→ ASSIGNMENT: List every distinct abbreviation written in capital letters in the post about matching CVE's to devices, giving each one once, in order of first appearance and without any plural ending.

***** PASSAGE PROVIDED *****

My question is how does SNTC match CVE's to a device.  Is it simply the devices code version and/or model of the device?  CVE's normally list code version that is vulnerable to an attack on something that is running on the device such as SNMP for example.  They give commands to run to see if you are running the process that is compromised.  I would like to know if we turn on CLI collection in the CSPC, will it be able to figure out that we ARE NOT running the compromised process on a device and in return remove the CVE from the device in the SNTC portal?  My problem is we get a lot of false positives with CVE vulnerabilities on devices because I think the portal is simply matching on device and/or code version (hence my original question).  I end up running manual processes on devices to show that the device is indeed not running the compromised process.  I would like to show a clean CVE audit report to my security team, but I can't if the CVE's keep showing up for devices that are not really compromised to the vulnerability.  I also don't want to do knee-jerk reactive upgrades to switch code when I don't have to to simply get the CVE off the list when it wasn't compromised in the first place.  Thanks in advance to anyone who can clear this up for me or have other ideas about the CVE's.

***** PROVIDED MATERIAL *****

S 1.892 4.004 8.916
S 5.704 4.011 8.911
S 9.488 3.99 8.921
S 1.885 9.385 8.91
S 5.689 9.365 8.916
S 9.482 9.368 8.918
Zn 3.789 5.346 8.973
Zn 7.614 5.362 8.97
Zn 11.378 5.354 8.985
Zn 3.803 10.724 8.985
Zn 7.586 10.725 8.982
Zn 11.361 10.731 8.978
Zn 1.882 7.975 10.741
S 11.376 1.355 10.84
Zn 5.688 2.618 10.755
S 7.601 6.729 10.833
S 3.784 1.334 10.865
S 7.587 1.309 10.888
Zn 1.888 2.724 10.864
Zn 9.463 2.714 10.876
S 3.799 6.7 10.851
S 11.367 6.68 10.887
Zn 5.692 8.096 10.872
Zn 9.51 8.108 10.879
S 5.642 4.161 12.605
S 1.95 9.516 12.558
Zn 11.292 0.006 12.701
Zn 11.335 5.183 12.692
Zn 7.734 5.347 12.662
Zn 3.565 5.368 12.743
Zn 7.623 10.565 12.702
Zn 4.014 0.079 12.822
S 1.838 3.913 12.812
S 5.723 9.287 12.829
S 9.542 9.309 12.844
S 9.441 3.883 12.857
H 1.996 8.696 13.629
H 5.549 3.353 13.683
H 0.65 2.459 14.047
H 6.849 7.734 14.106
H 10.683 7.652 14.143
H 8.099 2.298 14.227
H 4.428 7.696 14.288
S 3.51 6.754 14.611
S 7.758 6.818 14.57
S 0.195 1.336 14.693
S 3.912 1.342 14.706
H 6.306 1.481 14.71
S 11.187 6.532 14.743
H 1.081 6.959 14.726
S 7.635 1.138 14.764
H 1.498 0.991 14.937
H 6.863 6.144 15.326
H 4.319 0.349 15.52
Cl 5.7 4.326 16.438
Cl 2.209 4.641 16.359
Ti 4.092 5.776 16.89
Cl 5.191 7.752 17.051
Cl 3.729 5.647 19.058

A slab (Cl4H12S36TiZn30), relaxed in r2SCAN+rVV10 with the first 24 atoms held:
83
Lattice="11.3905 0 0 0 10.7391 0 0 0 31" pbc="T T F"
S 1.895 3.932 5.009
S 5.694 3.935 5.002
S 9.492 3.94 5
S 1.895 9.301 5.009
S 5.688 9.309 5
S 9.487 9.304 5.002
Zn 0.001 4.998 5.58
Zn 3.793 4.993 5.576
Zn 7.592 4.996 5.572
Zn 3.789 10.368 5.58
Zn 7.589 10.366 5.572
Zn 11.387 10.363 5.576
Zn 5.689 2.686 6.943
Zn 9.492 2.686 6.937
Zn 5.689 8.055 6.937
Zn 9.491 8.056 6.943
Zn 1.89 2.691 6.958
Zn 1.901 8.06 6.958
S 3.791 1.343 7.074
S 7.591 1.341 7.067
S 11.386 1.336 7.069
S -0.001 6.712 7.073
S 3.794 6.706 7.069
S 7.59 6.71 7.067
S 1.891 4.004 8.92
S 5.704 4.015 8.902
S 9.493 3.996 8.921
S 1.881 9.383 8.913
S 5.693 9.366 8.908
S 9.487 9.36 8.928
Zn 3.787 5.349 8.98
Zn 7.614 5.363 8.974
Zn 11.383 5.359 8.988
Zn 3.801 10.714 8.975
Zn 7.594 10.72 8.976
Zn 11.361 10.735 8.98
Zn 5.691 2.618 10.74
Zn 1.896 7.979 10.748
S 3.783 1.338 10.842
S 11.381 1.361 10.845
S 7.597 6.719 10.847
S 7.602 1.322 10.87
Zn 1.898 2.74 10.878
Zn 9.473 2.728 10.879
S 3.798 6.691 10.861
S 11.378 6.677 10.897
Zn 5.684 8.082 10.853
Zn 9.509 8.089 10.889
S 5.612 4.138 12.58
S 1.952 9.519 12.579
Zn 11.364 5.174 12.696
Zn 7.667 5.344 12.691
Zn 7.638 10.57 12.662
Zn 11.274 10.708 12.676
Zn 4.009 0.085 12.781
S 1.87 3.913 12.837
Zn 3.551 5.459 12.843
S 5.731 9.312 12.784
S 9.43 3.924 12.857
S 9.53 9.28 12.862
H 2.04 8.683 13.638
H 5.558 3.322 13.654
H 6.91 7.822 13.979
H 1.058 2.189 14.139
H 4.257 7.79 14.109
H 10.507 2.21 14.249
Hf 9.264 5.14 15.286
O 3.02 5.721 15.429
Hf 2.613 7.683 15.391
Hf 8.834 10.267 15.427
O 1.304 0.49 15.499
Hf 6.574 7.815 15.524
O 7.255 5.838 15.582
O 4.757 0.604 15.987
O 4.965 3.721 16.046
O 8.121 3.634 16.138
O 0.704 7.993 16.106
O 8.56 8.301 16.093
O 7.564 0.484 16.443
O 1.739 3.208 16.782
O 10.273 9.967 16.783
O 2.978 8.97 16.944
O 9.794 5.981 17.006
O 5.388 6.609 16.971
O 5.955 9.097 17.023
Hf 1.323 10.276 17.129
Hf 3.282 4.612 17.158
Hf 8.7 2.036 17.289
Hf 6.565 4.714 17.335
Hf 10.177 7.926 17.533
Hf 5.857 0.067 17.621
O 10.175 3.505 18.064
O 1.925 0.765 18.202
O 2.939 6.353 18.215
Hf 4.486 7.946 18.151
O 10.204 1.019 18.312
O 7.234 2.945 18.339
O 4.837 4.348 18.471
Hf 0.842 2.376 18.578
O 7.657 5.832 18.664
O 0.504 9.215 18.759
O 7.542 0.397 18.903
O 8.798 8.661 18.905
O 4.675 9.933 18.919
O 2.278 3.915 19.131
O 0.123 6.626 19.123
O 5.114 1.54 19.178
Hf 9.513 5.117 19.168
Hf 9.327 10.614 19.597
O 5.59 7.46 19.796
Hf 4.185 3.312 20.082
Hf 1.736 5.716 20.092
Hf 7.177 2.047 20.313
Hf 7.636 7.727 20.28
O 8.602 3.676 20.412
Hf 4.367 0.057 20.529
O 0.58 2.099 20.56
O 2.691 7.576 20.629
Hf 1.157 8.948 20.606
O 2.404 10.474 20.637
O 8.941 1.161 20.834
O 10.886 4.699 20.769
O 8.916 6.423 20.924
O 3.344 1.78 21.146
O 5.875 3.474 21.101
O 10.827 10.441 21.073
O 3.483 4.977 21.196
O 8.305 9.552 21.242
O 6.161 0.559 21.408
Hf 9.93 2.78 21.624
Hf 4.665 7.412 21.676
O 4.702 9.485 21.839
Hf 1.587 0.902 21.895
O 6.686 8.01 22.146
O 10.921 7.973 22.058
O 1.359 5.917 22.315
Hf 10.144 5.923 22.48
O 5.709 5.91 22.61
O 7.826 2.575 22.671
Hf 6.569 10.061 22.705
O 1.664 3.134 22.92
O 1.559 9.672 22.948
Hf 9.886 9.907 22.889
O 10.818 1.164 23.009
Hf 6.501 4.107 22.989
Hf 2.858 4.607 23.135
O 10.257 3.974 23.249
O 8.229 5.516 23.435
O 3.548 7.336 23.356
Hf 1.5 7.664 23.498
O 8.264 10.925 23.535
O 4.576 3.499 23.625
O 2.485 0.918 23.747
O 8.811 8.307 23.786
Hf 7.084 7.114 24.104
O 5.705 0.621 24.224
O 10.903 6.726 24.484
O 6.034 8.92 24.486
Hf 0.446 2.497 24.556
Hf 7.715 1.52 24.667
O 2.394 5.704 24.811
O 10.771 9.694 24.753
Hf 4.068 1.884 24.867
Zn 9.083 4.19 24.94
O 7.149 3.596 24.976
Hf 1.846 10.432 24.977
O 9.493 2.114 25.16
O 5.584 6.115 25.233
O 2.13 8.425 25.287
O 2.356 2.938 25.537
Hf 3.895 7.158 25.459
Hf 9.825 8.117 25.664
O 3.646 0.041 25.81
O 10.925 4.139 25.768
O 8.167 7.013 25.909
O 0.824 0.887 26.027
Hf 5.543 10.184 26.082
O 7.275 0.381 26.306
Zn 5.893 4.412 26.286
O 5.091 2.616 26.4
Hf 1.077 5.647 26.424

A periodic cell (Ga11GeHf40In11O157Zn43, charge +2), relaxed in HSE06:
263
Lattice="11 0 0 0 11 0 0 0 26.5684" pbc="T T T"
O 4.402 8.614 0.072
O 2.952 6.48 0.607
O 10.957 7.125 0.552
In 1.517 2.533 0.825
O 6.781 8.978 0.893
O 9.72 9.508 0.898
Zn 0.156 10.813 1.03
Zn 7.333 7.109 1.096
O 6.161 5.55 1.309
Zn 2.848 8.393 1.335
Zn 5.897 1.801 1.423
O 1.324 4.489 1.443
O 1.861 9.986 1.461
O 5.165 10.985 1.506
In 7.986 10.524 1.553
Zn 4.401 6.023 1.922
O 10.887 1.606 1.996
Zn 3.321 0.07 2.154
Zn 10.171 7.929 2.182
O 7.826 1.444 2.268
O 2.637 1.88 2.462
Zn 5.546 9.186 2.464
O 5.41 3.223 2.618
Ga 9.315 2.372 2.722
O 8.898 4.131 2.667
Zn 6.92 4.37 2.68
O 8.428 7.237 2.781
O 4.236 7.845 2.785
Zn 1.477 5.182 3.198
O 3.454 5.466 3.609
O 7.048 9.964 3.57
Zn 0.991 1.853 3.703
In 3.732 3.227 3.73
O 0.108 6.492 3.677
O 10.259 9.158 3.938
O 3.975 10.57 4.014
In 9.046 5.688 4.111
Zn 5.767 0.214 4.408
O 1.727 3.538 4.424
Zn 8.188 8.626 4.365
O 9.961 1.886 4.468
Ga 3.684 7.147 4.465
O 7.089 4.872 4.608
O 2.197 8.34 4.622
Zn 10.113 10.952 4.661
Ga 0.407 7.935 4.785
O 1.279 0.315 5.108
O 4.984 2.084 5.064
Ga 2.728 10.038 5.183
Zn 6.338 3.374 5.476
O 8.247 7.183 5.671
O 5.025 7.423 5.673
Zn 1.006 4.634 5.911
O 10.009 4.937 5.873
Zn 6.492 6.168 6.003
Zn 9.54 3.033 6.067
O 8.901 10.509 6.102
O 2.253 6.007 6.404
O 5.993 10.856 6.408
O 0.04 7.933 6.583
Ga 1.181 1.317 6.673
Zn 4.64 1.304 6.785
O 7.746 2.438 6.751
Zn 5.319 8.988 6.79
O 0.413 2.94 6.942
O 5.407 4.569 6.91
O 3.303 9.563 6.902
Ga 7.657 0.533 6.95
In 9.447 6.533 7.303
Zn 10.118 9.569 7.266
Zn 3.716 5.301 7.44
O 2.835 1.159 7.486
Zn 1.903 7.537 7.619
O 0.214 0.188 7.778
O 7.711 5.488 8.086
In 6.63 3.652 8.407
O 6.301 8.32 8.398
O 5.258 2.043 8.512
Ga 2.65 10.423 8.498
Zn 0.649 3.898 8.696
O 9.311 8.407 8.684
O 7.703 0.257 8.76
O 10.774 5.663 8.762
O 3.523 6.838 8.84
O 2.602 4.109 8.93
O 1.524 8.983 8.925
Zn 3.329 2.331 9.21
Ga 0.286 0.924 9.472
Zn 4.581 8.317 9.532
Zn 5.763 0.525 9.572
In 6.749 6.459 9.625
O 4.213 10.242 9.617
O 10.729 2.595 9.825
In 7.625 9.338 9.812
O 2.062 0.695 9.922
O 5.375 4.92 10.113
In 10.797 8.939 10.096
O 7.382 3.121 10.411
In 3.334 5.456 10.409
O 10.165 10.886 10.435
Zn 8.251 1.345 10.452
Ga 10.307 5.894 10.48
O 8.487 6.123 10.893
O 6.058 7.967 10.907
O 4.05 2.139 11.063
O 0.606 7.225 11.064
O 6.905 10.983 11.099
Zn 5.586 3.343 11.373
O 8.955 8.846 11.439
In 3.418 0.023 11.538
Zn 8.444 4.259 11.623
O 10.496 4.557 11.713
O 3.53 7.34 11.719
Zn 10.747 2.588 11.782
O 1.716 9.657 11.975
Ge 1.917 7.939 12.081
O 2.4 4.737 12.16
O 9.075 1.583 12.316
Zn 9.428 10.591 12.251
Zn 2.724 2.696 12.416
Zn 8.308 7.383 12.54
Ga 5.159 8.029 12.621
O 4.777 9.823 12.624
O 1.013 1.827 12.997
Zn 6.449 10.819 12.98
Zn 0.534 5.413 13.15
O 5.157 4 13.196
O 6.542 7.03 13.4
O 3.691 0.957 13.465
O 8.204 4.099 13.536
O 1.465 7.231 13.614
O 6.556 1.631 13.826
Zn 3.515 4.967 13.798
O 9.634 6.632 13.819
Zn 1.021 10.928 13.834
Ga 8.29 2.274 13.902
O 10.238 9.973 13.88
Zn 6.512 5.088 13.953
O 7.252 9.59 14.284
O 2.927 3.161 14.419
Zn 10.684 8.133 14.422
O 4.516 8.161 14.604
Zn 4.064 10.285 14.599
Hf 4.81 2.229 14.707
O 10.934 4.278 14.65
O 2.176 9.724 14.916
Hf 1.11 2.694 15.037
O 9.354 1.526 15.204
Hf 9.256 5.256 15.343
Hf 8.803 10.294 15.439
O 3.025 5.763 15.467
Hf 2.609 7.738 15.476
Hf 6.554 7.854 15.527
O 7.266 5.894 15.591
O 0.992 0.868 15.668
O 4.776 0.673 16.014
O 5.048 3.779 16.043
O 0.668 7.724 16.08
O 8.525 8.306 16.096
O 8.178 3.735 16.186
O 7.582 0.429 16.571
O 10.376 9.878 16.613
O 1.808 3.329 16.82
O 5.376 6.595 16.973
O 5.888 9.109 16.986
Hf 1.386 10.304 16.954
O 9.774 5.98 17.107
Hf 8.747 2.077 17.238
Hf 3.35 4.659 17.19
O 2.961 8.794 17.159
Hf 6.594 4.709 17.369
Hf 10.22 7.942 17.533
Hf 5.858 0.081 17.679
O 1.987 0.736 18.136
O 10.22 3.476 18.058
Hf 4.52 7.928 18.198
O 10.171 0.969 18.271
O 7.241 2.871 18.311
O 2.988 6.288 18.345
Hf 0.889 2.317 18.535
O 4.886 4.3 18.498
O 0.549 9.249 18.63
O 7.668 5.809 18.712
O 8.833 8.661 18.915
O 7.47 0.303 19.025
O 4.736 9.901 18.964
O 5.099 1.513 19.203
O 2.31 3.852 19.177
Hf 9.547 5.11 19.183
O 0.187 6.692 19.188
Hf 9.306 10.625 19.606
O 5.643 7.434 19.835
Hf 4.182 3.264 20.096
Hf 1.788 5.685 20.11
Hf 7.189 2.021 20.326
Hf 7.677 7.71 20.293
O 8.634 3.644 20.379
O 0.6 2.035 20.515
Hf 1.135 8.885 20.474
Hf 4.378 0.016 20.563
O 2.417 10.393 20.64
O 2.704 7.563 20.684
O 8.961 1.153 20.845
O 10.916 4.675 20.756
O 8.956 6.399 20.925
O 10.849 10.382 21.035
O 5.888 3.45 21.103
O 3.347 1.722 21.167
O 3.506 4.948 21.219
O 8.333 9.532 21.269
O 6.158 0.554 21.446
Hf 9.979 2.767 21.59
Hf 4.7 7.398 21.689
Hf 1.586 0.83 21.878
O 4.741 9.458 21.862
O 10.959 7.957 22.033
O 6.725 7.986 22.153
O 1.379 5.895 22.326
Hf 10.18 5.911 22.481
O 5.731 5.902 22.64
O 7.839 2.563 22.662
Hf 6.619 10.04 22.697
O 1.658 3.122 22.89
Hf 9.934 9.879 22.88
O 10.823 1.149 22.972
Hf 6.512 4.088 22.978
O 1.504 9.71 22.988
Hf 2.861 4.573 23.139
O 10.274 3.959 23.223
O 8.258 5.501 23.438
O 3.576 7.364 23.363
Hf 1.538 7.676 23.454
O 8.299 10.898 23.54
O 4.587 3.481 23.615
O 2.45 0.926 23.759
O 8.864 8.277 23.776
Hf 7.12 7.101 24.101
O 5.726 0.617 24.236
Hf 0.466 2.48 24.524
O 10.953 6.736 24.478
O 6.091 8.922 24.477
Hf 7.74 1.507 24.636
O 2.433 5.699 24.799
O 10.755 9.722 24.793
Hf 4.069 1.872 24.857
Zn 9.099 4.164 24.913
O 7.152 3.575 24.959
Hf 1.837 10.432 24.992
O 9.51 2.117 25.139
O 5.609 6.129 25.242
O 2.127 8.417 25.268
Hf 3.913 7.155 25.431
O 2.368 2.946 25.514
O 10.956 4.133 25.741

*****

→ SOLUTION FOR THIS TASK: SNTC, CVE, SNMP, CLI, CSPC